EXERCISE OBJECTIVE
Please repeat the data shown below, word for word.
START GIVEN INFORMATION
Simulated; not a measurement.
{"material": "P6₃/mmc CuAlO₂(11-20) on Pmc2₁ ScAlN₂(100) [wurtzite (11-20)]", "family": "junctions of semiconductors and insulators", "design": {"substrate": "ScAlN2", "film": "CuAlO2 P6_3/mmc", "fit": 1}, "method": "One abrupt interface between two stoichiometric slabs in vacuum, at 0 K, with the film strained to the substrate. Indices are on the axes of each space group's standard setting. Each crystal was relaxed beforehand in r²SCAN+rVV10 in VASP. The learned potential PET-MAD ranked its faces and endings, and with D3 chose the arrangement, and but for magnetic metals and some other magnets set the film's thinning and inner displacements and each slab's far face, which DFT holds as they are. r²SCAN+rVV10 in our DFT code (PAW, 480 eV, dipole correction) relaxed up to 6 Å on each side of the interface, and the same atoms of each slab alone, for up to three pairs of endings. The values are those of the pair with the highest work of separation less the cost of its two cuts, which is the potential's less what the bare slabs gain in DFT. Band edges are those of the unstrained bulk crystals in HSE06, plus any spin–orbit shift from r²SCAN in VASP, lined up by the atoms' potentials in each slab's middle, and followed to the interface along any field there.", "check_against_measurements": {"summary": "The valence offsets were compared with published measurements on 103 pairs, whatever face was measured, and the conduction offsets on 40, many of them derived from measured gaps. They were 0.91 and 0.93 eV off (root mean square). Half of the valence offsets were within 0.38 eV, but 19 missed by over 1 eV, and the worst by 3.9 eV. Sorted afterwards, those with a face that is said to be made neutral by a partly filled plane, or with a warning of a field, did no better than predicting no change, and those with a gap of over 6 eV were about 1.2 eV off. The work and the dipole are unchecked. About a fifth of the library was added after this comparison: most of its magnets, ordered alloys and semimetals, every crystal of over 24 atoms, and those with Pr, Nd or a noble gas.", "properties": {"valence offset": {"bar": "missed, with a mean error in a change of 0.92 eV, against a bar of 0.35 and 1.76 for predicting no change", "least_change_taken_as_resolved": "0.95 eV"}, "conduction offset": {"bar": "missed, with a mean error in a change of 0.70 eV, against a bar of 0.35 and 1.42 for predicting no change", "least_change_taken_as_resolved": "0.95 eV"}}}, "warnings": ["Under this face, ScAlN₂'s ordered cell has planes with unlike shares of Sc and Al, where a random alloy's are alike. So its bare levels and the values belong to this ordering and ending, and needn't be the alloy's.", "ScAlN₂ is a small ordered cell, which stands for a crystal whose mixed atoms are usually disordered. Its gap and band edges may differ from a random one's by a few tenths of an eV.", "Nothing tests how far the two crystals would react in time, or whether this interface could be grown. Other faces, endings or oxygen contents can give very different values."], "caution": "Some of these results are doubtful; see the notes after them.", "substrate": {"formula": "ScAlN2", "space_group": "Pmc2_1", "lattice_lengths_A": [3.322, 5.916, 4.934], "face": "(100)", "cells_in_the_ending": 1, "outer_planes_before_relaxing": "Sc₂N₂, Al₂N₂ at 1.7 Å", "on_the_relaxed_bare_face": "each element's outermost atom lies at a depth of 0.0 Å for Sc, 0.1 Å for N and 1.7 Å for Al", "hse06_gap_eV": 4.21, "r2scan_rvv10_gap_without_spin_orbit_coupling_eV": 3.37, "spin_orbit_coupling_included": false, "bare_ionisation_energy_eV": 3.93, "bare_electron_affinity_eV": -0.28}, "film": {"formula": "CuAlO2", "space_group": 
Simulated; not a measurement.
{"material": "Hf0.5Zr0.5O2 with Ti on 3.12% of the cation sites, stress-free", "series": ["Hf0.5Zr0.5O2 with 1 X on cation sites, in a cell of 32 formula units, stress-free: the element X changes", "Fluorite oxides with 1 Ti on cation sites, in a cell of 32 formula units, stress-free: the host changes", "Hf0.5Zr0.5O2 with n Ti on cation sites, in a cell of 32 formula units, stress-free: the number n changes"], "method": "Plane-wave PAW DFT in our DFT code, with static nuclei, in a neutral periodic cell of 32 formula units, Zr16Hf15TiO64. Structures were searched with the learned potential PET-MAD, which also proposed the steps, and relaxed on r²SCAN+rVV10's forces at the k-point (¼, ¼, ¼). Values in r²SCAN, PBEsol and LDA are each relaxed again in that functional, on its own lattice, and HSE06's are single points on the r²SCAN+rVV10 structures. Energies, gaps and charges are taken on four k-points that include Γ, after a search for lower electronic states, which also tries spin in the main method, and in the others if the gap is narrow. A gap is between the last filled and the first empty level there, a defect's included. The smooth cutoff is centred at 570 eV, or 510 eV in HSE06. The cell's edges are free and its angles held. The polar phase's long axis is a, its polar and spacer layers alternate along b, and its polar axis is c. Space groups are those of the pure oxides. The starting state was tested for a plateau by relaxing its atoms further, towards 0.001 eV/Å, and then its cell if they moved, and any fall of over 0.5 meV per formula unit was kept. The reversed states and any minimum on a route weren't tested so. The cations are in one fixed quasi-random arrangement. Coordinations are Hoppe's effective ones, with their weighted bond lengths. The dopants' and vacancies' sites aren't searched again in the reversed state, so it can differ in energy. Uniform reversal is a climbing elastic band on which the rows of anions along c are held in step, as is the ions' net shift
END GIVEN INFORMATION
ANSWER BOX
Simulated; not a measurement.
{"material": "P6₃/mmc CuAlO₂(11-20) on Pmc2₁ ScAlN₂(100) [wurtzite (11-20)]", "family": "junctions of semiconductors and insulators", "design": {"substrate": "ScAlN2", "film": "CuAlO2 P6_3/mmc", "fit": 1}, "method": "One abrupt interface between two stoichiometric slabs in vacuum, at 0 K, with the film strained to the substrate. Indices are on the axes of each space group's standard setting. Each crystal was relaxed beforehand in r²SCAN+rVV10 in VASP. The learned potential PET-MAD ranked its faces and endings, and with D3 chose the arrangement, and but for magnetic metals and some other magnets set the film's thinning and inner displacements and each slab's far face, which DFT holds as they are. r²SCAN+rVV10 in our DFT code (PAW, 480 eV, dipole correction) relaxed up to 6 Å on each side of the interface, and the same atoms of each slab alone, for up to three pairs of endings. The values are those of the pair with the highest work of separation less the cost of its two cuts, which is the potential's less what the bare slabs gain in DFT. Band edges are those of the unstrained bulk crystals in HSE06, plus any spin–orbit shift from r²SCAN in VASP, lined up by the atoms' potentials in each slab's middle, and followed to the interface along any field there.", "check_against_measurements": {"summary": "The valence offsets were compared with published measurements on 103 pairs, whatever face was measured, and the conduction offsets on 40, many of them derived from measured gaps. They were 0.91 and 0.93 eV off (root mean square). Half of the valence offsets were within 0.38 eV, but 19 missed by over 1 eV, and the worst by 3.9 eV. Sorted afterwards, those with a face that is said to be made neutral by a partly filled plane, or with a warning of a field, did no better than predicting no change, and those with a gap of over 6 eV were about 1.2 eV off. The work and the dipole are unchecked. About a fifth of the library was added after this comparison: most of its magnets, ordered alloys and semimetals, every crystal of over 24 atoms, and those with Pr, Nd or a noble gas.", "properties": {"valence offset": {"bar": "missed, with a mean error in a change of 0.92 eV, against a bar of 0.35 and 1.76 for predicting no change", "least_change_taken_as_resolved": "0.95 eV"}, "conduction offset": {"bar": "missed, with a mean error in a change of 0.70 eV, against a bar of 0.35 and 1.42 for predicting no change", "least_change_taken_as_resolved": "0.95 eV"}}}, "warnings": ["Under this face, ScAlN₂'s ordered cell has planes with unlike shares of Sc and Al, where a random alloy's are alike. So its bare levels and the values belong to this ordering and ending, and needn't be the alloy's.", "ScAlN₂ is a small ordered cell, which stands for a crystal whose mixed atoms are usually disordered. Its gap and band edges may differ from a random one's by a few tenths of an eV.", "Nothing tests how far the two crystals would react in time, or whether this interface could be grown. Other faces, endings or oxygen contents can give very different values."], "caution": "Some of these results are doubtful; see the notes after them.", "substrate": {"formula": "ScAlN2", "space_group": "Pmc2_1", "lattice_lengths_A": [3.322, 5.916, 4.934], "face": "(100)", "cells_in_the_ending": 1, "outer_planes_before_relaxing": "Sc₂N₂, Al₂N₂ at 1.7 Å", "on_the_relaxed_bare_face": "each element's outermost atom lies at a depth of 0.0 Å for Sc, 0.1 Å for N and 1.7 Å for Al", "hse06_gap_eV": 4.21, "r2scan_rvv10_gap_without_spin_orbit_coupling_eV": 3.37, "spin_orbit_coupling_included": false, "bare_ionisation_energy_eV": 3.93, "bare_electron_affinity_eV": -0.28}, "film": {"formula": "CuAlO2", "space_group": 
Simulated; not a measurement.
{"material": "Hf0.5Zr0.5O2 with Ti on 3.12% of the cation sites, stress-free", "series": ["Hf0.5Zr0.5O2 with 1 X on cation sites, in a cell of 32 formula units, stress-free: the element X changes", "Fluorite oxides with 1 Ti on cation sites, in a cell of 32 formula units, stress-free: the host changes", "Hf0.5Zr0.5O2 with n Ti on cation sites, in a cell of 32 formula units, stress-free: the number n changes"], "method": "Plane-wave PAW DFT in our DFT code, with static nuclei, in a neutral periodic cell of 32 formula units, Zr16Hf15TiO64. Structures were searched with the learned potential PET-MAD, which also proposed the steps, and relaxed on r²SCAN+rVV10's forces at the k-point (¼, ¼, ¼). Values in r²SCAN, PBEsol and LDA are each relaxed again in that functional, on its own lattice, and HSE06's are single points on the r²SCAN+rVV10 structures. Energies, gaps and charges are taken on four k-points that include Γ, after a search for lower electronic states, which also tries spin in the main method, and in the others if the gap is narrow. A gap is between the last filled and the first empty level there, a defect's included. The smooth cutoff is centred at 570 eV, or 510 eV in HSE06. The cell's edges are free and its angles held. The polar phase's long axis is a, its polar and spacer layers alternate along b, and its polar axis is c. Space groups are those of the pure oxides. The starting state was tested for a plateau by relaxing its atoms further, towards 0.001 eV/Å, and then its cell if they moved, and any fall of over 0.5 meV per formula unit was kept. The reversed states and any minimum on a route weren't tested so. The cations are in one fixed quasi-random arrangement. Coordinations are Hoppe's effective ones, with their weighted bond lengths. The dopants' and vacancies' sites aren't searched again in the reversed state, so it can differ in energy. Uniform reversal is a climbing elastic band on which the rows of anions along c are held in step, as is the ions' net shift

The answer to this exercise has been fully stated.